Brief:
Going by the text on custom WPF Shape classes, which two properties determine the color and thickness of a line drawn with the Line class? Please name both.

For example, to draw a line you would write something like:

canvas1.Children.Add(
new Line()
{ X1 = 0, Y1 = 0, X2 = 50, Y2 = 50,
Stroke = Brushes.Black,
StrokeThickness = 2 });

This draws a black line from (0,0) to (50,50) with a width of 2. You can draw very complicated things using just the supplied Shape classes - Rectangle, Ellipse, Line, Polygon, PolyLine and Path.

Sometimes, however, it is easier to create your own custom Shape class derived directly from Shape. This makes it possible to add a complex graphic in one go rather than having to build it up Shape by Shape.

In what follows it is assumed that you know how to make use of one of the supplied classes derived from Shape, e.g. Line.

Defining Geometry

The Shape class provides all of the methods and properties you need to implement a Framework element and participate in the WPF layout process. It also comes with a range of properties that control the "look" of the graphic - stroke-related and fill-related.

One thing that is puzzling about WPF 3D graphics is that it seems to have the same facilities provided by different classes but when you look more carefully you quickly realise that there is a hierarchy of implementation.

For example why have both the Line and LineGeometry classes?

The answer is that LineGeometry defines an abstract geometrical line - it doesn't have any color or width. The Line class however is derived from Shape and represents a line that can be drawn on the screen with a given color and thickness - determined by the Stroke and StrokeThickness properties.

The relationship between the two is made even clearer when you know that the Line class has a LineGeometry object as one of its internal properties that determines where the Stroke and StrokeThickness properties will be applied to create a visible line on the screen.

Line doesn't inherit from LineGeometry but it contains an instance of LineGeometry.

MyLine

To see how this all works let's create our own version of the Line class. To do this we need to create a class that inherits from Shape. The Shape class has a protected method called DefiningGeometry. This is used internally by the Shape class to retrieve the geometry that the stroke and fill properties are applied to to produce the rendered graphic.

Data shown:
["O", 0.3275, 0.1345, 0.9582], ["Ti", 0.4149, 0.2783, 0.7732], ["O", 0.8195, 0.1646, 0.9607], ["O", 0.5151, 0.6652, 0.8228], ["O", 0.4954, 0.77, 0.7071], ["O", 0.7008, 0.8291, 0.863], ["O", 0.3574, 0.4694, 0.6979], ["Ti", 0.9339, 0.6079, 0.8203], ["O", 0.3605, 0.2075, 0.6469], ["O", 0.6438, 0.302, 0.9626], ["O", 0.1582, 0.5487, 0.7136], ["O", 0.1679, 0.4356, 0.9132], ["O", 0.1781, 0.836, 0.9606], ["O", 0.1431, 0.904, 0.9082], ["Ti", 0.5656, 0.5248, 0.8307], ["Y", 0.3109, 0.6422, 0.7948], ["Ti", 0.2421, 0.4576, 0.7335], ["O", 0.1795, 0.991, 0.7452], ["Ti", 0.0056, 0.3275, 0.9373], ["O", 0.3203, 0.8272, 0.8167], ["Y", 0.0219, 0.6902, 0.6758], ["Ti", 0.3089, 0.7522, 0.7235], ["O", 0.2089, 0.7301, 0.7597], ["Ti", 0.3231, 0.3329, 0.6688], ["Ti", 0.532, 0.9648, 0.8208]]}, "definitions": "The barrier for holes is the channel's valence edge less the insulator's, and that for electrons is the insulator's conduction edge less the channel's. By our own rule, the glass's valence edge passes over one filled level for every 20 anions, which in oxides usually puts it 0.2 to 0.7 eV under the highest, and with nitrogen can put it further. Its conduction edge passes over up to as many empty levels that are spread over fewer than ten atoms.", "run_times": ["r²SCAN and HSE06 on the channel's crystal (4 atoms): 11 s on 16 vCPUs (Intel Xeon).", "melt, quench and vibrations of the glass with PET-MAD, 6 runs (98 atoms): 1,936 to 2,183 s each on 4 vCPUs (AMD EPYC).", "r²SCAN relaxation of the glass in the DFT code, 6 runs (98 atoms): 217 to 572 s each on 16 vCPUs (AMD EPYC, Intel Xeon).", "levels of the glass in the DFT code, once with HSE06 and twice with dielectric-dependent PBE0, 6 runs (98 atoms): 278 to 451 s each on 16 vCPUs (AMD EPYC).", "melt and quench of the insulator on the channel with PET-MAD, 10 runs (289 atoms): 900 to 3,690 s each on 16 vCPUs (AMD EPYC, Intel Xeon).", "r²SCAN relaxation of the stack in the DFT code, 10 runs (379 atoms): 328 to 873 s each on 16 vCPUs (AMD EPYC, Intel Xeon)."]}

Solution to this exercise:
Stroke and StrokeThickness.